#### Work task
Starting at the first line of the listing below and ending at the line with "C1 Ga1 Ir3 (Pm-3m, cubic)", copy each line exactly.

----------------

MgTaRu2 (Fm-3m) by DFT (r2SCAN) → density of states N(E) averaged over approximately EF ± 0.2 eV 0.716 states/eV per atom, avg. Fermi velocity vF 4.247 10⁵ m/s
C1 Ga1 Ir3 (Pm-3m, cubic) by DFT (r2SCAN) → density of states N(E) averaged over approximately EF ± 0.2 eV 0.697 states/eV per atom, VRH shear modulus G 37.79 GPa, Young's modulus E in the Hill approximation 108.4 GPa, elastic tensor component C11 371.5 GPa, elastic tensor component C12 229.7 GPa, elastic tensor component C44 24.10 GPa
WSi (P4/nmm) by hybrid DFT (HSE06) → density of states N(E) averaged over approximately EF ± 0.2 eV 0.174 states/eV per atom, avg. Fermi velocity vF 5.627 10⁵ m/s
Ge1 Ni2 Zr1 (P6_3/mmc, hexagonal) by DFT (LDA) → density of states N(E) averaged over approximately EF ± 0.2 eV 0.722 states/eV per atom
Ba1 Fe2 Se4 (I4/m, tetragonal) by DFT (LDA) (remark: not the ground state) → density of states N(E) averaged over approximately EF ± 0.2 eV 0.800 states/eV per atom, max. atomic spin moment ms 0.000 μB; vs measured: ordered moment 2.09 μB (for Fe, at 2 K, by neutron diffraction, on a powder)
Mo1 S2 Se2 Sn1 (Pm, monoclinic), P = 4 GPa by hybrid DFT (HSE06) → density of states N(E) averaged over approximately EF ± 0.2 eV 0.204 states/eV per atom
Cu1 Ga2 S4 (P-3m1, trigonal) by r2SCAN-L → density of states N(E) averaged over approximately EF ± 0.2 eV 0.422 states/eV per atom
NiAs-type vanadium monosulfide (P6_3/mmc, hexagonal) by hybrid DFT (HSE06) → density of states N(E) averaged over approximately EF ± 0.2 eV 0.553 states/eV per atom
Au5Cu3 (I4mm), at 8 GPa by hybrid DFT (HSE06) → density of states N(E) averaged over approximately EF ± 0.2 eV 0.219 states/eV per atom
Sc4GeAsTe2 (P2/m) by hybrid DFT (HSE06) → density of states N(E) averaged over approximately EF ± 0.2 eV 0.277 states/eV per atom, VRH shear modulus G 50.75 GPa, Young's modulus E in the Hill approximation 124.8 GPa, Voigt-Reuss-Hill Poisson ratio ν_VRH 0.230, polycrystalline longitudinal sound velocity 5.240 km/s, polycrystalline transverse sound velocity 3.103 km/s
La1 Pd1 (Pnma, orthorhombic) by rVV10 → density of states N(E) averaged over approximately EF ± 0.2 eV 0.756 states/eV per atom
Au1 Ni6 Pt1 (P4/mmm, tetragonal), (001) in-plane biaxial strain of -2.25% by DFT (r2SCAN) → density of states N(E) averaged over approximately EF ± 0.2 eV 1.273 states/eV per atom, DOS spin polarization near EF -75.75 %, max. atomic spin moment ms 0.783 μB
Al1 Mg2 Y1 (Fm-3m, cubic) by AM05 → density of states N(E) averaged over approximately EF ± 0.2 eV 0.430 states/eV per atom, avg. Fermi velocity vF 5.704 10⁵ m/s
InGeBi (Cm), on the lattice of InGeSb by DFT (PBEsol) → density of states N(E) averaged over approximately EF ± 0.2 eV 0.413 states/eV per atom, VRH shear modulus G 21.80 GPa, Young's modulus E in the Hill approximation 59.45 GPa, Voigt-Reuss-Hill Poisson ratio ν_VRH 0.364, polycrystalline longitudinal sound velocity 3.340 km/s, polycrystalline transverse sound velocity 1.546 km/s
MoNi4 (I4/m), +2% biaxial strain in the (110) plane, other dimensions held by DFT (PBEsol) → density of states N(E) averaged over approximately EF ± 0.2 eV 1.090 states/eV per atom, strain energy per atom 14.67 meV/atom, mean in-plane stress (negative in compression) 10.24 GPa
Hg3Ni4Si (P4/mmm), at 9 GPa by optB88-vdW → density of states N(E) averaged over approximately EF ± 0.2 eV 0.436 states/eV per atom
Al1 C1 W2 (P6_3/mmc, hexagonal) by DFT (r2SCAN) → density of states N(E) averaged over approximately EF ± 0.2 eV 0.597 states/eV per atom, VRH shear modulus G 107.0 GPa, Young's modulus E in the Hill approximation 277.2 GPa, elastic tensor component C11 331.8 GPa, elastic tensor component C12 108.9 GPa, elastic tensor component C13 206.4 GPa
Al1 La1 Ni4 (Cmmm, orthorhombic) by DFT (r2SCAN) → density of states N(E) averaged over approximately EF ± 0.2 eV 0.445 states/eV per atom
La1 N4 Sr5 (C2/m, monoclinic), ε_biax = +1% in the (100) plane, all other strains zero by DFT (r2SCAN) (remark: doubtful: the average over energy may be far from the value at the Fermi level itself, and can even change the other way) → density of states N(E) averaged over approximately EF ± 0.2 eV 0.282 states/eV per atom
Cr1 Mo1 O6 (P4/mmm, tetragonal), P = 2.5 GPa by r2SCAN+rVV10 → density of states N(E) averaged over approximately EF ± 0.2 eV 0.446 states/eV per atom
Pd4 Rh1 Sc5 (P4/mmm, tetragonal) by DFT (PBEsol) → density of states N(E) averaged over approximately EF ± 0.2 eV 0.627 states/eV per atom
Au1 Ba2 In7 (P-4m2, tetragonal) by WC+SOC (remark: doubtful) → density of states N(E) averaged over approximately EF ± 0.2 eV 0.358 states/eV per atom
Si5 Ta1 Ti4 (P4/mmm, tetragonal) by DFT (r2SCAN) → density of states N(E) averaged over approximately EF ± 0.2 eV 0.544 states/eV per atom
Re1 S4 Sn1 (C2/m, monoclinic), P = 2 GPa by optB86b-vdW → density of states N(E) averaged over approximately EF ± 0.2 eV 0.639 states/eV per atom, max. atomic spin moment ms 0.000 μB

Computed values

Q: What does harmonic transition-state theory on RPBE//rev-vdW-DF2 give for the reaction Ru(EtCp)2* → Ru(cyclo[C(CHCH3)CHCHCHCH])(EtCp)* + H* on Ru(0001) precovered with 10.1 H per nm² (1.59 nm² cell) (remark: the search may have missed a lower arrangement of the layer; may be too fast, as any rise to the separated fragments isn't counted; the reactant is unbound in this method, so this means little)?
A: The log₁₀ of the forward rate constant k$_{f}$ (s⁻¹) at 200 °C is 5.4, the log₁₀ of the forward rate constant k$_{f}$ (s⁻¹) at 300 °C is 6.8 and the log₁₀ of the forward rate constant k$_{f}$ (s⁻¹) at 400 °C is 7.7.

Q: What does harmonic transition-state theory on optB88-vdW//rev-vdW-DF2 give for CH$_{2}$CH* + O* → C$_{2}$H$_{2}$* + OH* on Mo(110) (remark: the same calculation in rev-vdW-DF2 missed its lab check on barriers; a lower path, on which other bonds change too, may exist)?
A: The log10 of the forward rate constant in s⁻¹ at 200 °C, per site at unit coverages is -0.6, the log10 of the forward rate constant in s⁻¹ at 300 °C, per site at unit coverages is 1.8, the log10 of the forward rate constant in s⁻¹ at 400 °C, per site at unit coverages is 3.5 and the log10 of the reverse rate constant in s⁻¹ at 300 °C, per site at unit coverages is 2.3.

Task: estimate the harmonic transition-state theory on rev-vdW-DF2 result for the reaction of adsorbed cyclo[CCCH$_{2}$CH$_{2}$CHCHCHCH$_{2}$] with adsorbed O to adsorbed cyclo[CCCH$_{2}$CH$_{2}$CCHCHCH$_{2}$] and OH on Rh(211) (remark: this method missed its lab check on barriers).
Answer: log10 of the forward rate constant in s⁻¹ at 200 °C, per site at unit coverages -3.9, log10 of the forward rate constant in s⁻¹ at 300 °C, per site at unit coverages -1.0, log10 of the forward rate constant in s⁻¹ at 400 °C, per site at unit coverages 1.0 and log10 of the reverse rate constant in s⁻¹ at 300 °C, per site at unit coverages -0.4

Q: What does harmonic transition-state theory on rev-vdW-DF2 give for the dissociation of adsorbed SiHCl into adsorbed SiCl and H on the Co/Si-terminated CoSi(100) surface (remark: this method missed its lab check on barriers)?
A: The log₁₀ of the forward rate constant k$_{f}$ (s⁻¹) at 200 °C is 10.9, the log₁₀ of the forward rate constant k$_{f}$ (s⁻¹) at 300 °C is 11.3, the log₁₀ of the forward rate constant k$_{f}$ (s⁻¹) at 400 °C is 11.6 and the log10 of the reverse rate constant in s⁻¹ at 300 °C, per site at unit coverages is 11.5.

Task: estimate the harmonic transition-state theory on RPBE//rev-vdW-DF2 result for CH$_{3}$NC* -> CH$_{2}$NC* + H* on δ-Ni$_{2}$Si(100) with Ni termination, in the b < a < c setting.
Answer: log₁₀ of the forward rate constant k$_{f}$ (s⁻¹) at 200 °C 2.2, log₁₀ of the forward rate constant k$_{f}$ (s⁻¹) at 300 °C 4.0, log₁₀ of the forward rate constant k$_{f}$ (s⁻¹) at 400 °C 5.3 and log10 of the reverse rate constant in s⁻¹ at 300 °C, per site at unit coverages 9.0

Task: estimate the harmonic transition-state theory on r²SCAN+rVV10//rev-vdW-DF2 result for the reaction Ta((CH3)3CNH)(NH2)* → Ta((CH3)3CNH2)(NH)* on N-terminated ε-TaN(10-11) (remark: the same calculation in rev-vdW-DF2 missed its lab check on barriers).
Answer: log₁₀ of the forward rate constant k$_{f}$ (s⁻¹) at 200 °C -3.2, log₁₀ of the forward rate constant k$_{f}$ (s⁻¹) at 300 °C -0.2, log₁₀ of the forward rate constant k$_{f}$ (s⁻¹) at 400 °C 1.9 and lg(k$_{rev}$/s⁻¹) at 300 °C 2.2

Task: estimate the harmonic transition-state theory on rev-vdW-DF2 result for the reaction IrO(cod)* → IrO* + cod* on Ir(111) (cod: 1,5-cyclooctadiene) (remark: this method missed its lab check on barriers).
Answer: log₁₀ of the forward rate constant k$_{f}$ (s⁻¹) at 200 °C -5.4, log₁₀ of the forward rate constant k$_{f}$ (s⁻¹) at 300 °C -1.9, log₁₀ of the forward rate constant k$_{f}$ (s⁻¹) at 400 °C 0.6 and log10 of the reverse rate constant in s⁻¹ at 300 °C, per site at unit coverages -1.5

Task: estimate the harmonic transition-state theory on RPBE//rev-vdW-DF2 result for the reaction SiF3N(CH3)2* → SiF2N(CH3)2* + F* on Mo/Si-terminated tetragonal MoSi2(110) (remark: DFT didn't follow the whole path; the reactant is unbound in this method, so this means little).
Answer: log₁₀ of the forward rate constant k$_{f}$ (s⁻¹) at 200 °C 5.7, log₁₀ of the forward rate constant k$_{f}$ (s⁻¹) at 300 °C 6.8 and log₁₀ of the forward rate constant k$_{f}$ (s⁻¹) at 400 °C 7.6

Q: What does harmonic transition-state theory on optB88-vdW//rev-vdW-DF2 give for the dissociation of adsorbed SiCl$_{2}$F$_{2}$ into adsorbed SiCl$_{2}$F and F on the Ni/Si-terminated NiSi(111) surface (remark: the same calculation in rev-vdW-DF2 missed its lab check on barriers; the saddle is mainly another motion than the bond's breaking)?
A: The log₁₀ of the forward rate constant k$_{f}$ (s⁻¹) at 200 °C is 4.5, the log₁₀ of the forward rate constant k$_{f}$ (s⁻¹) at 300 °C is 5.8, the log₁₀ of the forward rate constant k$_{f}$ (s⁻¹) at 400 °C is 6.7, the log10 of the reverse rate constant in s⁻¹ at 300 °C, per site at unit coverages is -4.3 and the log₁₀ of the surface reaction probability per collision from the gas phase at 300 °C is -6.8.

Q: What does harmonic transition-state theory on rev-vdW-DF2 give for splitting of Al(CH$_{3}$)Cl* into AlCl* and CH$_{3}$* on Al-terminated γ-TiAl(110) (remark: this method missed its lab check on barriers)?
A: The log₁₀ of the forward rate constant k$_{f}$ (s⁻¹) at 200 °C is 7.9, the log₁₀ of the forward rate constant k$_{f}$ (s⁻¹) at 300 °C is 8.6, the log₁₀ of the forward rate constant k$_{f}$ (s⁻¹) at 400 °C is 9.1 and the log10 of the reverse rate constant in s⁻¹ at 300 °C, per site at unit coverages is 11.3.

Q: What does harmonic transition-state theory on optB88-vdW//rev-vdW-DF2 give for the dissociation of adsorbed SiHN(CH$_{3}$)$_{2}$ into adsorbed N(CH$_{3}$)$_{2}$ and SiH on the Si-terminated C54 TiSi$_{2}$(111) surface (remark: the same calculation in rev-vdW-DF2 missed its lab check on barriers)?
A: The log₁₀ of the forward rate constant k$_{f}$ (s⁻¹) at 200 °C is 5.2, the log₁₀ of the forward rate constant k$_{f}$ (s⁻¹) at 300 °C is 6.3, the log₁₀ of the forward rate constant k$_{f}$ (s⁻¹) at 400 °C is 7.2 and the log10 of the reverse rate constant in s⁻¹ at 300 °C, per site at unit coverages is 8.4.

----------------

#### Result of the exercise
MgTaRu2 (Fm-3m) by DFT (r2SCAN) → density of states N(E) averaged over approximately EF ± 0.2 eV 0.716 states/eV per atom, avg. Fermi velocity vF 4.247 10⁵ m/s
C1 Ga1 Ir3 (Pm-3m, cubic) by DFT (r2SCAN) → density of states N(E) averaged over approximately EF ± 0.2 eV 0.697 states/eV per atom, VRH shear modulus G 37.79 GPa, Young's modulus E in the Hill approximation 108.4 GPa, elastic tensor component C11 371.5 GPa, elastic tensor component C12 229.7 GPa, elastic tensor component C44 24.10 GPa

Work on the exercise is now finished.